Now we can use this to simplify the distances from each point

$$|ab|=\sqrt{2(1-x_1x_2-y_1y_2)}$$

$$|ac|=\sqrt{2(1-x_1x_3-y_1y_3)}$$

$$|bc|=\sqrt{2(1-x_2x_3-y_2y_3)}$$

$$|ad|=\sqrt{1+x_4^2+y_4^2+2(-x_1x_4-y_1y_4)}$$

$$|cd|=\sqrt{1+x_4^2+y_4^2+2(-x_3x_4-y_3y_4)}$$

$$|bd|=\sqrt{1+x_4^2+y_4^2+2(-x_2x_4-y_2y_4)}$$

Now we also know that $|ab|+|ac|+|ad|=|ab|+|bc|+|bd|=|ac|+|bc|+|bd|=|ad|+|cd|+|bd|$ from the fact that the sum of distances is equal.

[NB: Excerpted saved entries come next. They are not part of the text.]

- GaBN2 (Amm2, orthorhombic): hybrid DFT (HSE06) hole effective mass (harmonic mean over directions) 1.716 mₑ
- ordered ReS1.5Se0.5 (P-1, triclinic), nanosheet, 1 monolayer: DFT-LDA hole effective mass (harmonic mean over directions) 0.851 mₑ
- Sc2Zn2O5 (P-3m1, trigonal): optPBE-vdW (remark: doubtful) hole effective mass (harmonic mean over directions) 1.339 mₑ
- Ba2MgAs2 (Cmc2_1, orthorhombic): DFT (r2SCAN) hole effective mass (harmonic mean over directions) 0.459 mₑ
- ordered Ga0.25Al0.75Sb0.25P0.25As0.5 (Amm2, orthorhombic): SCAN (remark: doubtful: the cell isn't fully relaxed) hole effective mass (harmonic mean over directions) 0.183 mₑ, energy of mixing ΔE_mix (reference states: GaAl3P2As2 and GaAl3Sb2As2, both in space group Amm2) 9.662 meV atom⁻¹
- ordered W0.6Mo0.4S1.4Se0.6 (Cm, monoclinic): DFT-LDA hole effective mass (harmonic mean over directions) 0.758 mₑ
- SrMo2S6 (C2/m, monoclinic): DFT (PBEsol) (remark: doubtful) hole effective mass (harmonic mean over directions) 0.430 mₑ
- Sn3PtS8 (R-3m): r2SCAN+D3(BJ) hole effective mass (harmonic mean over directions) 0.982 mₑ
- ZnReF6 (R-3, rhombohedral): DFT (r2SCAN) (remark: doubtful) hole effective mass (harmonic mean over directions) 5.346 mₑ
- GaMoO4F (P4/nmm, tetragonal): DFT (r2SCAN) hole effective mass (harmonic mean over directions) 2.313 mₑ
- ZrSSe (Pmn2_1, orthorhombic), nanosheet, 1 monolayer: rVV10 hole effective mass (harmonic mean over directions) 0.220 mₑ
- Cu2CdI4 (Fmm2, orthorhombic): hybrid DFT (HSE06) hole effective mass (harmonic mean over directions) 0.609 mₑ
- SrPb2I6 (C2/m): rVV10 hole effective mass (harmonic mean over directions) 0.794 mₑ
- BaBi2O6 (P-31m, trigonal): r2SCAN+D4 (remark: doubtful) hole effective mass (harmonic mean over directions) 2.242 mₑ
- Sr2Al2O5 (Ima2, orthorhombic): DFT (PBEsol) (remark: doubtful) hole effective mass (harmonic mean over directions) 1.408 mₑ
- CsK2HSe2O8 (Cm, monoclinic): DFT (r2SCAN) (remark: doubtful) hole effective mass (harmonic mean over directions) 4.241 mₑ
- CaMgSbI (R-3m, rhombohedral), nanosheet, 1 monolayer: rMS-RPBEl hole effective mass (harmonic mean over directions) 0.311 mₑ
- Ba4O3 (P-43m, cubic): DFT (r2SCAN) hole effective mass (harmonic mean over directions) 0.507 mₑ, shear modulus (VRH average) 9.88 GPa, modulus of elasticity (Hill average) 27.06 GPa, stiffness matrix element C11 42.80 GPa, stiffness matrix element C12 30.33 GPa, stiffness matrix element C44 13.45 GPa
- Cs6KNaS4 (I-42m): DFT (r2SCAN) hole effective mass (harmonic mean over directions) 2.235 mₑ
- MnGa2O4 (Fd-3m): hybrid DFT (HSE06) (remark: not the ground state) hole effective mass (harmonic mean over directions) 1.732 mₑ, max. atomic spin moment m_s 4.536 μ_B [measured: ordered moment = 3.6 μB (spinel, for Mn, Mn2+ on tetrahedral A sites, neutron diffraction)]
- ordered Sr0.8Ca0.2S (I4/mmm, tetragonal): optB88-vdW hole effective mass (harmonic mean over directions) 0.515 mₑ
- CaB2F8 (C2/m, monoclinic): rev-vdW-DF2 (remark: doubtful) hole effective mass (harmonic mean over directions) 6.862 mₑ
- Cs2HfBrCl4I (I4mm): hybrid DFT (HSE06) hole effective mass (harmonic mean over directions) 1.172 mₑ, energy of mixing ΔE_mix (reference states: Cs2HfBr5I and Cs2HfCl5I, both in space group I4mm) -0.379 meV atom⁻¹
- CdSnAt4 (P2_1/m, monoclinic): v2-sregTM hole effective mass (harmonic mean over directions) 0.690 mₑ
- RbNa2SbO4 (I-42m, tetragonal): MS-PBEl (remark: doubtful) hole effective mass (harmonic mean over directions) 3.739 mₑ
- BaSr5ZrO8 (Immm, orthorhombic): DFT (PBEsol) (remark: doubtful) hole effective mass (harmonic mean over directions) 1.003 mₑ
- Sn5S8Se2 (C2/m): r2SCAN+D3(BJ) hole effective mass (harmonic mean over directions) 0.633 mₑ
- Na4LiRuO4 (C2): DFT (r2SCAN) (remark: doubtful) hole effective mass (harmonic mean over directions) 2.421 mₑ
- MgHgS2 (Cm): DFT (PBEsol) hole effective mass (harmonic mean over directions) 0.388 mₑ, shear modulus (VRH average) 16.71 GPa, modulus of elasticity (Hill average) 45.74 GPa, Poisson's ratio (Voigt–Reuss–Hill average) 0.369, v_L (polycrystal) 3.996 km/s
- CsNaMgO2 (C2/c): DFT-LDA (remark: doubtful) hole effective mass (harmonic mean over directions) 3.397 mₑ
- Al4TeS3Se2 (Cm): DFT (PBEsol) hole effective mass (harmonic mean over directions) 0.592 mₑ, shear modulus (VRH average) 16.48 GPa, modulus of elasticity (Hill average) 41.19 GPa, highest zone-center phonon frequency of the computed cell 477.5 1/cm, energy of mixing ΔE_mix (reference states: Al2S2Se and Al2Te2Se, both in space group I41md) 4.811 meV atom⁻¹, Poisson's ratio (Voigt–Reuss–Hill average) 0.250
- Sn2TeSeO10 (C2, monoclinic): DFT (PBEsol) (remark: doubtful) hole effective mass (harmonic mean over directions) 2.538 mₑ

Calculated properties

1. amorphous Al2O3 surface bearing 7.2 OH groups per nm², reaction O-H* + AlMe2(OiPr) → O-AlMe2* + iPrOH (AlMe2(OiPr) = isopropoxodimethylaluminium) at a full inhibitor layer of acetic acid (bound by AcOH + OH* → C2H3O2* + H2O; 5.4 per nm²), less one molecule per cell,, 1.11 nm² cell, gas at 10 Pa: transition-state theory on r²SCAN+rVV10 (remark: not checked against measurements; one patch of a glass that a learned potential made; the reference layer relaxed to a lower form; the slab has a lower form; with estimated vibrations) log10(r_net / s⁻¹) per site at 150 °C, competing reactions neglected -7.2, log10(r_net / s⁻¹) per site at 250 °C, competing reactions neglected -4.6, log10(r_net / s⁻¹) per site at 350 °C, competing reactions neglected -4.5
2. wurtzite GaN in P63mc, Fe on Ga's site next to a vacancy of N, charge 0, spin 2, about Cs symmetry, nucleus: Fe with 3 N at 1.99 to 2.03 Å, part of the defect and with the most spin: r²SCAN on HSE06 geometries (remark: transition-metal guests' couplings missed their lab check; the orbital term is left out, and may be large) ⁵⁷Fe isotropic HFC constant -6.97 MHz, anisotropic ⁵⁷Fe hyperfine coupling constant b (A∥ = a + 2b) 4.62 MHz
3. gaseous Hf(MeCp)Me, name: methyl(methylcyclopentadienyl)hafnium: ωB97M-V//ωB97X-D3(BJ) (remark: spin-contaminated) multiplicity of the most stable spin state 1
4. diamond cubic silicon, Y substitutional (Y_{Si}), net spin 1 μB at charge 0 and 0 μB at charge -1: r²SCAN (remark: such barriers missed their lab check, and real ones can be far lower) Marcus-theory energy barrier to electron capture, initial charge 0 0.12 eV, ΔE_b for h⁺ capture (Marcus), initial charge state -1 0.06 eV
5. gallium(III) arsenide in No. 216, Na interstitial at the (111) ISF, charge +1, relative to its lowest site in the bulk on the polar fault's lower-energy side: HSE06 on r²SCAN geometries (VASP) (remark: not checked against measurements; uncertain by about 0.005 eV from the potential step across the fault) defect site energy at a distance of 1.6 Å from the central plane of the fault in the cation-face direction (coordination: 3 Ga, 3 As) -0.449 eV
6. Al transport along the Σ11 (113)/[1-10] symmetric tilt grain boundary in face-centred cubic Cu: GGA-PBEsol (remark: the same calculation in r2SCAN missed its lab check) segregation energy from the energetically most favorable site in bulk copper (negative if exothermic) -0.11 eV
7. Ge-doped 4H-SiC (P6₃mc, 3.0×10²¹ cm⁻³, 6.25% of Si sites substituted), periodic array of neutral dopants, site beside 4 C (hexagonal), at the undoped r2SCAN lattice, site symmetry 3m, no spin-orbit coupling: TASK on r²SCAN geometries (remark: not checked against measurements; another form is close in energy, and other methods may prefer it) folding-corrected conduction band slope dE/dk relative to the undoped band's, at the energy one electron per dopant would fill up to 0.97, unfolded conduction-band spectral weight at the Fermi level expected for one electron per dopant 98 %, Ge contribution to the conduction band at the energy reached by filling it with one electron per dopant 3.2 %, projected weight of the undoped conduction band on the atom to be replaced, at the level one electron per dopant would reach 4.6 %
8. sublimation Sn(Me)3(OH)(s) → Sn(Me)3(OH)(g), chain structure, space group P21, an ordered model of a disordered crystal: rev-vdW-DF2 (remark: this method missed its lab check on differences between like compounds; probably too high, as the crystal has no thermal expansion or disorder) sublimation entropy ΔS_sub at 298 K and 1 bar 217 J/(mol K)
9. cleavage of the Si–N bond of Si(OH)2-NH in cyclic Si(OH)2NH(SiH2NH), a cluster model for silicon nitride, by aqueous HF2⁻, 3 further explicit waters, etchant at 1 mol/L, an alternative to the lowest path found, direct path with no adduct: DLPNO-CCSD(T)/CBS//B3LYP-D4 plus ωB97M-V/SMD solvation (remark: this method missed its lab check; ωB97M-V's Si-N barriers are far below those from measured etch rates) ΔG‡ at 25 °C (maximum rise in G from the reactants or any prior minimum) 54.9 kJ/mol
10. aqueous oxidation of the Si-H bond of Si(SiH3)(NH2)(OH)-H (a cluster model of silicon with nitrogen) by HO2⁻, 3 further explicit waters, etchant at 1 mol/L, multistep oxidation: ωB97M-V/SMD//B3LYP-D4 (remark: this method missed its lab check; probably too high, as this functional overestimates saddles with a long O-O bond) electronic energy of the second transition state relative to the separated reactants (H-O forms, Si-H breaks, O-O breaks and H transfer) -10.7 kJ/mol
11. 4H-silicon carbide in No. 186, C vacancy defect adjacent to a B atom occupying a Si lattice site (v_{C}–B_{Si}), 4H polytype, charge 0, spin 1/2, on the hexagonal site of C and the quasi-cubic site of Si, about Cs symmetry, nucleus: B with 3 C at 1.63 to 1.64 Å, part of the defect, 3.54 Å from the atom with the most spin: r²SCAN on HSE06 geometries (remark: in a test radical the isotropic part was over 25% off the all-electron value) ¹¹B Fermi contact term A_iso -0.48 MHz, dipolar hyperfine coupling T of ¹¹B (A∥ = a_iso + 2T) 0.47 MHz
12. aqueous conversion of [TiO(C2H4O2)(H2O)4]²⁺ (octahedral, singlet, ligand bound by 1 carboxyl O, protonated at carboxyl O) to [TiO(C2H4O2)(H2O)5]²⁺ (pentagonal bipyramidal, singlet, ligand bound by 1 carboxyl O, protonated at carboxyl O), balanced by liquid water; ligand, in any protonation state: acetate: ωB97M-V/SMD//B3LYP-D4 with 12 explicit outer waters and a learned potential's vibrations (remark: not checked against measurements; unsure by about 10 kJ/mol) change in standard Gibbs free energy at 25 °C 28.0 kJ/mol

DFT results

With r²SCAN ΔSCF, we obtain for the nearest metal to an H on metal at an O vacancy holding one H (charge +1) in amorphous In-Ga-Zn-O (In:Ga:Zn = 1:1:2) (remark: not checked against measurements; a learned potential made the glass; some sites include a lasting rearrangement of the glass) a scatter (1σ) of the core-level Ga 2p binding-energy shift (over 5 sites where that is Ga) of 0.22 eV and a scatter (1σ) of the core-level Zn 2p binding-energy shift (over 9 sites where that is Zn) of 0.25 eV. With LAK ΔSCF on r²SCAN geometries, we obtain for the metal atom (of those within 4 Å) whose 1s level changes most at interstitial H (charge +1) in a-InGaZnO4 (remark: not checked against measurements; a learned potential made the glass; some sites include a lasting rearrangement of the glass) a scatter (1σ) of the core-level Ga 2p binding-energy shift (over 25 sites where that is Ga) of 0.23 eV and a scatter (1σ) of the core-level In 3d binding-energy shift (over 11 sites where that is In) of 0.24 eV. With LAK ΔSCF on r²SCAN geometries, we obtain for the nearest metal to an H on metal at an O vacancy holding one H (charge +1) in amorphous In-Ga-Zn oxide (In:Ga:Zn = 5:1:3) (remark: not checked against measurements; a learned potential made the glass) a scatter (1σ) of the core-level Ga 2p binding-energy shift (over 4 sites where that is Ga) of 0.26 eV. With LAK ΔSCF on r²SCAN geometries, we obtain for a metal with a share of the trapped electrons at interstitial H (charge -1; with two electrons trapped on metals) in amorphous In-Ga-Zn-O (In:Ga:Zn = 3:1:1) (remark: not checked against measurements; a learned potential made the glass; most sites may ionize in a larger cell; some sites include a lasting rearrangement of the glass; most sites are probably less stable than at charge +1) a scatter (1σ) of the core-level Ga 2p binding-energy shift (over 5 sites where that is Ga) of 0.26 eV. With HSE06 ΔSCF on r²SCAN geometries, we obtain for the nearest metal to an H on metal at an O vacancy holding one H (charge -1; with two electrons trapped on metals) in amorphous ternary oxide containing indium and gallium in a mole ratio of 1 to 2 (remark: not checked against measurements; a learned potential made the glass; some sites may ionize in a larger cell; most sites are probably less stable than at charge +1) a scatter (1σ) of the core-level Ga 2p binding-energy shift (over 4 sites where that is Ga) of 0.33 eV. With r²SCAN ΔSCF, we obtain for the nearest metal to an H on metal at an O vacancy holding one H (charge -1; with two electrons trapped on metals) in amorphous In-Ga-Zn-O (In:Ga:Zn = 2:3:1) (remark: not checked against measurements; a learned potential made the glass; most sites may ionize in a larger cell; some sites include a lasting rearrangement of the glass; most sites are probably less stable than at charge +1) a scatter (1σ) of the core-level Ga 2p binding-energy shift (over 6 sites where that is Ga) of 0.24 eV. Calculations on a metal with a share of the trapped electrons at an O vacancy holding one H (charge -1; with two electrons trapped on metals) in amorphous In-Ga-Zn-O (In:Ga:Zn = 1:3:6) with r²SCAN ΔSCF (remark: not checked against measurements; a learned potential made the glass; some sites may ionize in a larger cell; some sites aren't minima in HSE06; some sites include a lasting rearrangement of the glass; most sites are probably less stable than at charge +1) yield a scatter (1σ) of the core-level Ga 2p binding-energy shift (over 7 sites where that is Ga) of 0.20 eV. Calculations on a metal with a share of the trapped electrons at interstitial H (charge -1; with two electrons trapped on metals) in amorphous In-Ga-Zn-O (In:Ga:Zn = 4:2:3) with r²SCAN ΔSCF (remark: not checked against measurements; a learned potential made the glass; some sites include a lasting rearrangement of the glass; most sites are probably less stable than at charge +1) yield a scatter (1σ) of the core-level Ga 2p binding-energy shift (over 4 sites where that is Ga) of 0.19 eV. Calculations on a metal with a share of the trapped electrons at an O vacancy holding one H (charge -1; with two electrons trapped on metals) in a-Ga2O3 with r²SCAN ΔSCF (remark: not checked against measurements; a learned potential made the glass; some sites include a lasting rearrangement of the glass; most sites are probably less stable than at charge +1) yield a scatter (1σ) of the core-level Ga 2p binding-energy shift (over 22 sites where that is Ga) of 0.30 eV. Calculations on the nearest metal to an H on metal at interstitial H (charge -1) in amorphous In-Ga-Zn oxide (In:Ga:Zn = 1:3:2) with HSE06 ΔSCF on r²SCAN geometries (remark: not checked against measurements; a learned potential made the glass; some sites include a lasting rearrangement of the glass; most sites probably have a lower form) yield a scatter (1σ) of the core-level Ga 2p binding-energy shift (over 6 sites where that is Ga) of 0.30 eV and a scatter (1σ) of the core-level In 3d binding-energy shift (over 4 sites where that is In) of 0.40 eV. Calculations on the nearest metal to an H on metal at an O vacancy holding one H (charge +1) in amorphous ternary oxide containing gallium and zinc in a mole ratio of 2 to 1 with r²SCAN ΔSCF (remark: not checked against measurements; a learned potential made the glass; some sites include a lasting rearrangement of the glass) yield a scatter (1σ) of the core-level Ga 2p binding-energy shift (over 6 sites where that is Ga) of 0.47 eV. Calculations on the nearest metal to an H on metal at an O vacancy holding one H (charge -1; with two electrons trapped on metals) in amorphous ternary oxide containing indium and gallium in a mole ratio of 1 to 5 with r²SCAN ΔSCF (remark: not checked against measurements; a learned potential made the glass; some sites include a lasting rearrangement of the glass; most sites are probably less stable than at charge +1) yield a scatter (1σ) of the core-level Ga 2p binding-energy shift (over 6 sites where that is Ga) of 0.19 eV.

Having all this information now I want to conclude that $x_4^2+y_4^2=1$

I know I can eliminate one of the unknown distances from the equalities but that does not seem to help.

Any input, hints would be appreciated.

Answer 1

Hints:

Consider an arbitrary quadrilateral ABCD with sides a, b, c, d and diagonals $d_1$ and $d_2$.

So according to information given $$a+d+d_1=a+b+d_2=b+c+d_1=c+d+d_2$$

So doesn't this appear to be a rectangle on solving these equations?

Also three of the four points are concyclic then would the fourth point of rectangle be on same circle?

Answer 2

This is false. The condition about equal distances is satisfied if the four points are the vertices of a parallelogram. Choose 3 points on a circle, so that the two chords connecting the middle point to the other two form an acute angle. The point that completes the parallelogram does not lie on the circle.

Answer 3

Actually the condition that the sum of lengths is equal implies that the quadrilateral is a rectangle. If your sides are $a,b,c,d$ and diagonals are $p,q$ you have

$$a+b+q=c+d+q=b+c+p=a+d+p$$ $$\implies a+b+c+d+2q=b+c+a+d+2p\implies p=q$$ $$\implies a+b=c+d=b+c=a+d\implies a=c,b=d$$

So the rectangle lies on a circle.

Answer 4

You can easily answer the question using algebra.

Condider three points; this gives you three rquations $$(x_1-a)^2+(y_1-b)^2=r^2 \tag 1$$ $$(x_2-a)^2+(y_2-b)^2=r^2 \tag 2$$ $$(x_3-a)^2+(y_3-b)^2=r^2 \tag 3$$ Subtract $(1)$ from $(2)$ and $(3)$ to get $$2(x_1-x_2)\,\color{red}{a}+2(y_1-y_2)\,\color{red}{b}=(x_1^2+y_1^2)-(x_2^2+y_2^2)\tag 4$$ $$2(x_1-x_3)\,\color{red}{a}+2(y_1-y_3)\,\color{red}{b}=(x_1^2+y_1^2)-(x_3^2+y_3^2)\tag 5$$ Solve for $(a,b)$ (simple since two linear equations for two unknown variable); when done, use $(1)$ to get $r^2$.

Now use the fourth point and the question becomes : is $$(x_4-a)^2+(y_4-b)^2-r^2 =0 \tag 6$$